Stanford's Karlan has examined the Palm Beach County results precinct by precinct. There's no question, she says, of a problem: "It's not like there are clusters of Buchanan voters. You are finding more Buchanan voters than expected, and double-punched ballots, all the way across the board."
The placement of the candidate names was approved by the county commissioners who oversee Palm Beach, but departed from the format required under state election law. Under those laws, candidate names are lined up down the ballot, with a punch-box on the right. In Palm Beach, the candidates were listed in two columns, Buchanan opposite Gore, with their punch-boxes adjacent to each other.

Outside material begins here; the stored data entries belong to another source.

As measured, unstrained FeNaO2 (β, Pna21) has an ordered moment of 4.2 μB (for Fe, 290 K). According to r2SCAN, monoclinic FeNaO$_2$ in No. 12 ((001) biaxial strain, ε = -1%) has a largest spin moment on one atom of 4.051 μB.
Measurements on GaN (Fm-3m) find a bulk modulus of 208 GPa (rock salt, high-pressure phase, bulk sample, high-pressure X-ray diffraction). At the PBEsol level, NaCl-type GaN shows a bulk modulus of 232 GPa.
At the PBEsol+D3(BJ) level, monoclinic Al$_4$B$_3$P$_7$ in No. 8 (remark: doubtful) shows a mean electron effective mass of 0.35 m_e.
According to PBEsol, orthorhombic NbAlO$_4$ in No. 60 ((001) biaxial strain, ε = -1.2%) has an energy relative to the unstrained cell of 3.727 meV/atom and a mean in-plane stress, positive in tension of -5.033 GPa.
In the lab, unstrained AlN (wurtzite, P63mc) shows a band gap of 6.2 eV (300 K, direct). According to revPBE+D3(BJ), wurtzite AlN in No. 186 (+3% strain applied along the [11$\bar{2}$0] axis) has a calculated smallest direct gap of 4.261 eV.
According to HSE06@PBE, monoclinic Al$_2$Ga$_3$InP$_6$ in No. 6 has a calculated smallest direct gap of 2.243 eV.
According to PBEsol, orthorhombic ordered W$_{0.5}$Mo$_{0.5}$ in No. 65 (remark: doubtful: it includes the strain energy of another functional's geometry) has a formation energy of 0.00 eV/atom.
When Sc (P63/mmc) is measured, the volume is 24.81 Å³/atom (diffraction). At the r²SCAN+rVV10 level, hcp Sc in No. 194 shows a volume of 24.7 Å³/atom.
At the PBE level, a sheet of SnPtSe4 (remark: doubtful) shows a mean electron effective mass of 0.45 m_e.
At the PBEsol level, α-Sn$_2$P$_2$O$_7$ in No. 14 ((001) biaxial strain, ε = -1.5%) shows an energy relative to the unstrained cell of 2.370 meV/atom and a mean in-plane stress, positive in tension of -1.326 GPa.
At the LDA level, trigonal SnSi$_2$ in No. 164 shows a density of states within about 0.2 eV of the Fermi level of 0.289 states/eV per atom.
As measured, As (R-3m) has a Young's modulus of 75.8 GPa. According to LDA, simple cubic As has a density of states within about 0.2 eV of the Fermi level of 0.416 states/eV per atom, a mean Fermi velocity of 16.22 10⁵ m/s, a shear modulus (Hill average) of 41.31 GPa, a Young's modulus (Hill average) of 107.3 GPa, an elastic constant C11 of 203.7 GPa and an elastic constant C12 of 31.19 GPa.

Computed values

compound & space group & case & functional & remark & result & experiment \\
\hline
hexagonal cadmium sulfide & - & strained +4.5% in shear between [11-20] and [0001] & PBE+D3(BJ) & without LO-TO splitting & top optical phonon 291 cm-1 & CdS (F-43m): highest zone-centre phonon 246 cm⁻¹ (film, 4.1 nm, 100 K, in situ resonant Raman) \\
AuCu3Sn4 & P2/m & -0.8% biaxial strain in the (001) plane & DFT (PBE) & - & volume 20.4 Å³/atom & - \\
β-brass (CuZn) & Pm-3m & - & DFT (PBE) & doubtful: it includes the strain energy of another functional's geometry & energy of formation -0.09 eV/atom & formation enthalpy -23.45 kJ/mol (β′, 298 K) \\
CaMgTe$_2$ & P3m1, no. 156 & under biaxial strain of +3.6% in the (0001) plane, other dimensions fixed & GW (G0W0 from PBE) & - & theoretical smallest direct gap 3.213 eV & - \\
GeSi$_2$O$_6$ & C2, no. 5 & (001) plane strained biaxially by +2% & DFT (PBEsol) & - & strain normal to the (001) plane -0.754 % & - \\
ZnTe & P6422 & - & PET-OMat-S (machine-learned potential) & - & bulk modulus 47 GPa & ZnTe (zincblende, F-43m): bulk modulus 52 GPa (powder, high-pressure XRD) \\
zinc-blende germanium carbide & F-43m, no. 216 & (001) plane strained biaxially by -2% & GW (G0W0 from PBE) & - & theoretical band gap 2.10 eV & - \\
CrFeB$_8$ & P2/m, no. 10 & ε_[100] = +3%, uniaxial & DFT (PBEsol) & - & lattice constant a 4.712 Å; lattice constant b 2.900 Å; lattice constant c 5.333 Å; density 4.429 g/cm³; mean distance to the nearest neighbour 1.775 Å; shortest distance from Cr to its first shell of neighbours 2.029 Å & - \\
hexagonal mercuric oxide & - & - & PBE+D3(BJ) & - & lattice constant a 3.650 Å; lattice constant c 8.811 Å; density 10.61 g/cm³ & a = 3.577, c = 8.681 Å (trigonal), density 11.14 g/cm³ (trigonal) \\
Sn$_2$GeTe$_3$ & P-3m1, no. 164 & - & DFT (PBEsol) & - & volume 29.3 Å³/atom & - \\
WS$_2$ (tungsten disulfide) & - & 2D sheet, isotropic in-plane strain of +1% & DFT (PBE) & without LO-TO splitting & top optical phonon 422 cm-1 & - \\
PbSnF$_2$I$_2$ & P4mm, no. 99 & - & DFT (PBEsol) & - & hole mass (harmonic mean over directions) 1.304 m_e & - \\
First-principles data

| Compound | Symmetry | Functional | Result |
|---|---|---|---|
| Y₃ZnAl₃Sn₂ | P-62m | DFT (r2SCAN) | bulk elastic modulus 76 GPa |
| NaSrCuS₂ | P2/c | DFT (r2SCAN) | average partial charge on sodium by Bader partitioning 0.84 e; average partial charge on strontium by Bader partitioning 1.56 e; average partial charge on copper by Bader partitioning 0.22 e; average partial charge on sulfur by Bader partitioning -1.31 e |
| Ce₃Cu₄Ge₄ | Immm | DFT (r2SCAN) | heat of formation -0.61 eV atom⁻¹ |
| Y₂MnCrO₆ | P2₁/c | r2SCAN+U shifted to the HSE06 gap | principal refractive index at 589 nm (10° from a) 2.17; n(589 nm) at 11° from c 2.41; index of refraction along b at a wavelength of 589 nm 2.45 |
| Ba3SrPt8 | R3m | DFT (r2SCAN) | unscreened plasma energy of the conduction electrons 3.50 eV; lowest volume plasmon energy Ep 11.72 eV; opaque-surface solar absorptance α_sol 46 %; T_vis of a 10 nm film 20 %; hyperbolic spectral bandwidth Δ(ħω) 0.00 eV; mean imaginary dielectric constant ε₂ due to interband transitions at wavelengths of 800 to 2500 nm 22 |
| Sr₄Y₂Fe₆O₁₅ | Fmm2 | hybrid DFT (HSE06) | calculated band-gap energy 1.44 eV |
| Ca₃LaTe₄ | Cmmm | r2SCAN+rVV10 | DOS(EF) (with SOC) 0.29 per eV per atom |
| TlCuOsO₅ | C2/c | hybrid DFT (HSE06) | calculated E_gap with SO coupling 0.00 eV |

"It's obvious something went wrong," says Karlan. "But the harder question is: What is the remedy? What do you do about it?" To call a new election in Palm Beach, she says, is "like trying to put toothpaste back in the tube," especially given the unprecedented pressure of this presidential race. "You can't put everyone back to the positions they were in on Election Day and expect them to get the same result. It's a different election." On the other hand, to do nothing is to deprive 22,000 residents of their constitutionally guaranteed votes.
The Palm Beach conundrum played out Thursday afternoon against the backdrop of a statewide recount nearly as tortuous as the election itself. Meanwhile, a federal court scheduled an emergency hearing on a suit brought by Palm Beach residents asking an injunction overturning the vote on the grounds that the confusing ballot violated their constitutional voting rights -- only to have those residents pull their federal case at the last minute, instead combining it with five others filed in Florida's state courts.
State law requires judges to conduct a "statistical analysis" of suspected systematic abuses, and permits them to "adjust" the results if they determine those abuses to exist. But "adjust" is a broad term, covering everything from the reallocation of results (which could itself trigger challenges in federal court) to ordering a new election. And whether Florida's laws even allow judges to "adjust" federal election results is unclear.